"Equality. Solidarity. Intersectionality," writes the band in a Facebook post, announcing the release of their latest single.
Intersectionality - a term coined in 1989 - is a "view that women experience oppression in varying configurations and in varying degrees of intensity."
With their music video, directed by Jessy Mousallem, Mashrou' Leila aims to fight the narrative that Arab and Muslim women are victims of oppression by encouraging a fight for their rights.
The music video intentionally "toys with the intersection of gender with race by celebrating and championing a coalition of Arab and Muslim women, styled to over-articulate their ethnic background, in a manner more typically employed by Western media to victimize them," the band writes in the YouTube description.

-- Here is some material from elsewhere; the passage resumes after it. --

0.7139, 0.7845, 0.8351], ["Zn", 0.4148, 0.7627, 0.4962], ["O", 0.9197, 0.1178, 0.5849], ["Zn", 0.7364, 0.6835, 0.7247], ["Zn", 0.3054, 0.7399, 0.3699], ["O", 0.5436, 0.433, 0.7965], ["O", 0.637, 0.9858, 0.4047], ["O", 0.7114, 0.1267, 0.6897], ["Ho", 0.7055, 0.91, 0.7784], ["Zn", 0.5287, 0.1036, 0.7989], ["Ho", 0.7888, 0.6917, 0.3767], ["Zn", 0.5832, 0.8055, 0.4155], ["O", 0.4514, 0.8238, 0.6794], ["O", 0.3132, 0.2176, 0.3165], ["Ho", 0.2912, 0.2304, 0.5014], ["Zn", 0.5974, 0.3301, 0.4895], ["O", 0.44, 0.5421, 0.2991], ["O", 0.6878, 0.2667, 0.7842], ["O", 0.375, 0.6029, 0.6196], ["O", 0.9328, 0.6631, 0.5647], ["O", 0.2909, 0.1274, 0.4336], ["O", 0.9745, 0.911, 0.4105], ["Zn", 0.3278, 0.7527, 0.6237], ["O", 0.5334, 0.938, 0.7877], ["Zn", 0.9404, 0.9799, 0.469], ["O", 0.1727, 0.8444, 0.6938], ["Zn", 0.4495, 0.15, 0.2928], ["Ho", 0.1932, 0.4722, 0.5743], ["O", 0.2539, 0.2679, 0.8033], ["O", 0.9072, 0.1192, 0.7806], ["O", 0.7172, 0.0813, 0.2834], ["O", 0.8566, 0.9005, 0.7179], ["Ho", 0.195, 0.1033, 0.2532], ["O", 0.17, 0.3421, 0.5056], ["O", 0.2524, 0.874, 0.3835], ["O", 0.6389, 0.0661, 0.589], ["O", 0.2881, 0.6185, 0.2189], ["O", 0.1646, 0.55, 0.3677], ["O", 0.9782, 0.4137, 0.4465], ["O", 0.4004, 0.1388, 0.8328], ["Zn", 0.5917, 0.0054, 0.3375], ["O", 0.2387, 0.2735, 0.597], ["Ho", 0.3909, 0.2621, 0.7485], ["O", 0.0971, 0.0347, 0.5178], ["O", 0.917, 0.3947, 0.2524], ["Zn", 0.9795, 0.2411, 0.5221], ["Zn", 0.4835, 0.4684, 0.4127], ["O", 0.1616, 0.1042, 0.7106], ["Zn", 0.8586, 0.8517, 0.6438], ["O", 0.0456, 0.9337, 0.6219], ["Zn", 0.8703, 0.7684, 0.8407], ["O", 0.2238, 0.1456, 0.9006], ["Ho", 0.3623, 0.8374, 0.2489], ["Ho", 0.058, 0.7349, 0.6262], ["Ho", 0.4285, 0.0446, 0.4263], ["O", 0.9952, 0.0956, 0.2594], ["O", 0.6993, 0.8506, 0.6224], ["O", 0.5814, 0.3324, 0.2689], ["O", 0.0732, 0.754, 0.4829], ["O", 0.6346, 0.6764, 0.4273], ["Ho", 0.9404, 0.236, 0.2965], ["O", 0.2714, 0.8605, 0.5883], ["Ho", 0.0904, 0.6373, 0.8357], ["O", 0.7587, 0.5059, 0.4838], ["O", 0.9821, 0.1802, 0.371], ["Zn", 0.9011, 0.9383, 0.2963], ["O", 0.846, 0.6624, 0.773], ["O", 0.1497, 0.3985, 0.2812], ["Zn", 0.7804, 0.4914, 0.6783], ["O", 0.9654, 0.6645, 0.3706], ["O", 0.5665, 0.84, 0.2336], ["Zn", 0.5661, 0.6093, 0.8141], ["O", 0.8615, 0.6833, 0.6728], ["O", 0.6025, 0.3546, 0.6776], ["Zn", 0.1908, 0.2705, 0.6677], ["Ho", 0.8608, 0.2792, 0.7523], ["O", 0.8268, 0.3278, 0.3529], ["Zn", 0.5584, 0.1644, 0.6844], ["O", 0.4181, 0.0816, 0.7346], ["O", 0.416, 0.9371, 0.4985], ["O", 0.1639, 0.7208, 0.2788], ["Zn", 0.074, 0.1362, 0.8065], ["Zn", 0.0861, 0.8269, 0.4195], ["Ho", 0.8538, 0.241, 0.626], ["Ho", 0.3975, 0.5995, 0.7011], ["O", 0.4276, 0.5358, 0.8661], ["Ho", 0.6589, 0.6176, 0.508], ["O", 0.139, 0.5924, 0.631], ["Zn", 0.4886, 0.4024, 0.3102], ["Ho", 0.0286, 0.8524, 0.7448], ["O", 0.3345, 0.0145, 0.2473], ["O", 0.8576, 0.0934, 0.4819], ["O", 0.5904, 0.5355, 0.5833], ["O", 0.032, 0.9505, 0.8189], ["Zn", 0.3138, 0.4686, 0.2413], ["O", 0.2211, 0.6157, 0.5161], ["Ho", 0.9472, 0.5332, 0.508], ["O", 0.2309, 0.8006, 0.8896], ["O", 0.6229, 0.3905, 0.886], ["O", 0.6355, 0.2278, 0.4418], ["O", 0.963, 0.379, 0.5615], ["Zn", 0.0943, 0.5369, 0.2674], ["Zn", 0.5559, 0.6779, 0.5968], ["O", 0.0803, 0.9566, 0.3145], ["Zn", 0.5624, 0.7372, 0.2941], ["Ho", 0.4057, 0.3256, 0.8646], ["O", 0.2882, 0.3824, 0.3981], ["O", 0.371, 0.3936, 0.6898], ["H", 0.2515, 0.598, 0.186], ["H", 0.5886, 0.8131, 0.2031], ["H", 0.6876, 0.0107, 0.2586], ["H", 0.4216, 0.3374, 0.2176], ["H", 0.1617, 0.1429, 0.9249], ["H", 0.2651, 0.7987, 0.9217], ["H", 0.6609, 0.3998, 0.9182], ["H", 0.4548, 0.6009, 0.8922]]}, "structure_after_r2scan": {"lattice_angstrom": [[11.46, 0.0, 0.0], [-5.73, 9.924, 0.0], [0.0, 0.0, 27.213]], "sites_fractional": [["Mo", 0.2375, 0.6514, 0.0572], ["Se", 0.9041, 0.3186, 0.9959], ["Se", 0.9044, 0.3176, 0.1185], ["Mo", 0.4049, 0.9861, 0.0566], ["Se", 0.0713, 0.6512, 0.9959], ["Se", 0.0718, 0.6518, 0.1187], ["Mo", 0.2384, 0.1523, 0.0561], ["Se", 0.9046, 0.8182, 0.9959], ["Se", 0.9049, 0.8182, 0.1185], ["Mo", 0.4056, 0.4853, 0.0564], ["Se", 0.0691, 0.1509, 0.9965], ["Se", 0.0722, 0.1515, 0.1182], ["Mo", 0.5715, 0.8189, 0.0574], ["Se", 0.2373, 0.4848, 0.9956], ["Se", 0.2377, 0.4827, 0.1171], ["Mo", 0.5732, 0.3184, 0.0559], ["Se", 0.2372, 0.9846, 0.9956], ["Se", 0.238, 0.9863, 0.1177], ["Mo", 0.7383, 0.6522, 0.0573], ["Se", 0.4063, 0.3194, 0.9949], ["Se", 0.4076, 0.3182, 0.1162], ["Mo", 0.9041, 0.9843, 0.0574], ["Se", 0.5724, 0.653, 0.9959], ["Se", 0.5706, 0.651, 0.1183], ["Mo", 0.7378, 0.1514, 0.057], ["Se", 0.4047, 0.818, 0.9962], ["Se", 0.4039, 0.8199, 0.1181], ["Mo", 0.9058, 0.4853, 0.0575], ["Se", 0.572, 0.1511, 0.9951], ["Se", 0.5714, 0.1523, 0.1179], ["Mo", 0.0712, 0.8178, 0.057], ["Se", 0.7413, 0.4874, 0.9965], ["Se", 0.7377, 0.4843, 0.1182], ["Mo", 0.0703, 0.3175, 0.0569], ["Se", 0.7378, 0.9845, 0.9961], ["Se", 0.7385, 0.9857, 0.1185], ["Zn", 0.9544, 0.4987, 0.3833], ["Zn", 0.6018, 0.9653, 0.6475], ["O", 0.3713, 0.6997, 0.4316], ["Ho", 0.8075, 0.1936, 0.4195], ["O", 0.2974, 0.3163, 0.2167], ["Zn", 0.2061, 0.9616, 0.6363], ["O", 0.4466, 0.234, 0.5386], ["O", 0.3863, 0.104, 0.6249], ["O", 0.7299, 0.7856, 0.3195], ["O", 0.927, 0.6481, 0.8546], ["Ho", 0.3373, 0.882, 0.7402], ["Ho", 0.1872, 0.494, 0.4471], ["O", 0.4684, 0.4319, 0.4806], ["Zn", 0.6332, 0.3154, 0.3802], ["Ho", 0.7233, 0.9631, 0.5453], ["O", 0.5486, 0.7614, 0.5269], ["Zn", 0.2108, 0.8106, 0.5256], ["Zn", 0.9754, 0.8293, 0.5469], ["Zn", 0.0815, 0.5418, 0.7193], ["O", 0.6045, 0.4696, 0.3701], ["O", 0.5011, 0.1247, 0.356], ["Ho", 0.4294, 0.3316, 0.6104], ["O", 0.1688, 0.849, 0.7907], ["Zn", 0.9337, 0.0903, 0.7075], ["Zn", 0.2463, 0.4509, 0.3423], ["Zn", 0.1008, 0.8135, 0.3302], ["Ho", 0.1318, 0.123, 0.3767], ["O", 0.8573, 0.4318, 0.6701], ["Zn", 0.7418, 0.3614, 0.2818], ["O", 0.2517, 0.6558, 0.7554], ["Ho", 0.2112, 0.9859, 0.8557], ["O", 0.5619, 0.7003, 0.7437], ["O", 0.9651, 0.4844, 0.7746], ["Zn", 0.062, 0.1017, 0.5839], ["O", 0.4355, 0.8203, 0.3229], ["O", 0.8176, 0.838, 0.5229], ["Ho", 0.7519, 0.487, 0.8103], ["Zn", 0.4668, 0.0785, 0.5617], ["O", 0.9808, 0.2627, 0.6794], ["O", 0.7072, 0.7886, 0.8333], ["Zn", 0.396, 0.7616, 0.501], ["O", 0.9071, 0.1287, 0.5837], ["Zn", 0.7178, 0.691, 0.7244], ["Zn", 0.2901, 0.7395, 0.3731], ["O", 0.5387, 0.443, 0.7909], ["O", 0.6195, 0.9897, 0.4088], ["O", 0.6838, 0.1381, 0.6844], ["Ho", 0.693, 0.9154, 0.7785], ["Zn", 0.5266, 0.123, 0.797], ["Ho", 0.7759, 0.6947, 0.3802], ["Zn", 0.5682, 0.8101, 0.4215], ["O", 0.4323, 0.837, 0.6773], ["O", 0.2948, 0.2212, 0.3175], ["Ho", 0.2778, 0.2396, 0.4957], ["Zn", 0.5866, 0.3442, 0.4877], ["O", 0.4232, 0.5407, 0.3005], ["O", 0.6903, 0.2864, 0.7855], ["O", 0.3648, 0.6175, 0.6173], ["O", 0.9097, 0.6421, 0.5715], ["O", 0.2778, 0.1297, 0.4318], ["O", 0.9622, 0.9136, 0.4122], ["Zn", 0.2993, 0.7468, 0.6264], ["O", 0.5292, 0.956, 0.7833], ["Zn", 0.9374, 0.978, 0.4743], ["O", 0.1397, 0.8291, 0.6914], ["Zn", 0.4289, 0.1467, 0.2969], ["Ho", 0.1803, 0.4701, 0.5784], ["O", 0.2518, 0.275, 0.8049], ["O", 0.8846, 0.128, 0.7762], ["O", 0.7038, 0.0821, 0.2873], ["O", 0.8334, 0.9012, 0.7155], ["Ho", 0.1821, 0.1084, 0.2554], ["O", 0.1625, 0.3518, 0.5074], ["O", 0.237, 0.8726, 0.3893], ["O", 0.6344, 0.0798, 0.5837], ["O", 0.2807, 0.6291, 0.2174], ["O", 0.1468, 0.5484, 0.3677], ["O", 0.9633, 0.4134, 0.4485], ["O", 0.4037, 0.1442, 0.8388], ["Zn", 0.5752, 0.0063, 0.341], ["O", 0.216, 0.2861, 0.6015], ["Ho", 0.3797, 0.2836, 0.7436], ["O", 0.0952, 0.0491, 0.5194], ["O", 0.9075, 0.399, 0.261], ["Zn", 0.969, 0.2495, 0.5215], ["Zn", 0.4707, 0.4811, 0.4136], ["O", 0.1211, 0.1145, 0.7184], ["Zn", 0.8378, 0.8477, 0.642], ["O", 0.0212, 0.9297, 0.6159], ["Zn", 0.8712, 0.78, 0.8358], ["O", 0.2299, 0.1576, 0.9025], ["Ho", 0.347, 0.8367, 0.2535], ["Ho", 0.9974, 0.6576, 0.6394], ["Ho", 0.4113, 0.0442, 0.4299], ["O", 0.9805, 0.0938, 0.261], ["O", 0.6841, 0.8607, 0.6206], ["O", 0.5693, 0.3286, 0.2753], ["O", 0.0515, 0.7591, 0.4897], ["O", 0.6238, 0.6832, 0.4299], ["Ho", 0.9274, 0.2321, 0.2976], ["O", 0.1955, 0.8093, 0.5952], ["Ho", 0.1028, 0.6586, 0.8235], ["O", 0.7501, 0.5185, 0.4823], ["O", 0.9653, 0.1805, 0.3715], ["Zn", 0.8859, 0.9349, 0.2975], ["O", 0.8468, 0.6867, 0.7679], ["O", 0.1365, 0.397, 0.2843], ["Zn", 0.7187, 0.4787, 0.6699], ["O", 0.9517, 0.6663, 0.3749], ["O", 0.5493, 0.8378, 0.2368], ["Zn", 0.5523, 0.6158, 0.8125], ["O", 0.8116, 0.6712, 0.667], ["O", 0.5422, 0.3425, 0.677], ["Zn", 0.1603, 0.2756, 0.6727], ["Ho", 0.8365, 0.2803, 0.7416], ["O", 0.8048, 0.3273, 0.3558], ["Zn", 0.5224, 0.158, 0.6794], ["O", 0.4017, 0.0994, 0.7356], ["O", 0.394, 0.9403, 0.505], ["O", 0.1528, 0.7232, 0.2844], ["Zn", 0.0678, 0.1491, 0.7942], ["Zn", 0.0692, 0.825, 0.4251], ["Ho", 0.8333, 0.2524, 0.6215], ["Ho", 0.3752, 0.6163, 0.7021], ["O", 0.423, 0.5392, 0.8672], ["Ho", 0.6476, 0.6244, 0.5097], ["O", 0.1368, 0.5676, 0.6529], ["Zn", 0.4785, 0.4067, 0.3116], ["Ho", 0.0273, 0.8854, 0.7418], ["O", 0.3152, 0.0128, 0.2503], ["O", 0.8505, 0.0968, 0.4816], ["O", 0.5629, 0.5307, 0.5824], ["O", 0.0266, 0.9666, 0.8187], ["Zn", 0.2955, 0.4743, 0.2423], ["O", 0.206, 0.6171, 0.519], ["Ho", 0.9346, 0.5398, 0.5093], ["O", 0.2267, 0.808, 0.8839], ["O", 0.6306, 0.4304, 0.8799], ["O", 0.6182, 0.2274, 0.4452], ["O", 0.9573, 0.3936, 0.5618], ["Zn", 0.0781, 0.5362, 0.286], ["Zn", 0.5436, 0.6848, 0.5961], ["O", 0.0678, 0.9598, 0.3167], ["Zn", 0.5477, 0.7364, 0.2976], ["Ho", 0.4063, 0.3312, 0.8618], ["O", 0.2718, 0.3838, 0.4034], ["O", 0.3373, 0.4095, 0.6933], ["H", 0.2009, 0.5908, 0.197], ["H", 0.564, 0.8055, 0.2062], ["H", 0.6731, 0.0128, 0.2619], ["H", 0.3896, 0.3387, 0.2112], ["H", 0.1509, 0.1634, 0.9098], ["H", 0.2935, 0.8133, 0.9066], ["H", 0.6811, 0.4581, 0.91], ["H", 0.4625, 0.6031, 0.8936]]}, "definitions": "The barrier for holes is the channel's valence edge less the insulator's, and that for electrons is the insulator's conduction edge less the channel's. By our own rule, the glass's valence edge passes over one filled level for every 20 anions, which in oxides usually puts it 0.2 to 0.7 eV under the highest, and with nitrogen can put it further. Its conduction edge passes over up to as many empty levels that are spread over fewer than ten atoms.", "run_times": ["r²SCAN and HSE06 on the channel in our DFT code, 2 runs (3 to 12 atoms): 10 to 58 s each on 16 vCPUs (AMD EPYC).", "melt, quench and vibrations of the glass with PET-MAD, 6 runs (121 atoms): 2,553 to 4,402 s each on 4 vCPUs (AMD EPYC).", "r²SCAN relaxation of the glass in our DFT code, 6 runs (121 atoms): 184 to 1,174 s each on 16 vCPUs (AMD EPYC, Intel Xeon).", "levels of the glass in our DFT code, once with HSE06 and twice with dielectric-dependent PBE0, 6 runs (121 atoms): 358 to 782 s each on 16 vCPUs (AMD EPYC, Intel Xeon).", "melt and quench of the film with PET-MAD, 16 runs (155 atoms): 1,091 to 3,408 s each on 4 vCPUs (AMD EPYC, Intel Xeon).", "relaxation of the sheet on the film with PET-MAD and D3, 16 runs (191 atoms): 357 to 1,257 s each on 4 vCPUs (AMD EPYC).", "r²SCAN+rVV10 relaxation of the stack in our DFT code, 15 runs (191 atoms): 108 to 207 s each on 16 vCPUs (AMD EPYC, Intel Xeon).", "r²SCAN+rVV10 relaxation of the stack in our DFT code, with no result as it stopped with an error, 2 runs: 289 to 311 s each on 16 vCPUs (AMD EPYC)."]}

The music video features a number of women - hijabis and non-hijabis alike - as they challenge the narrative while "celebrating the various modalities of Middle Eastern feminism."
The video and lyrics work in parallel "to disturb the dominant global narrative of hyper-secularized (white) feminism," the band adds.
"How can you sell me to the Romans ... how did I lose you to the Romans?" the song lyrics say, referencing ancient Roman control of the region as a metaphor for male dominance.
The video intends to "revert the position of [males] as the heroes of the narrative ... by representing them as individuals who (literally) take the backseat as the coalition moves forward."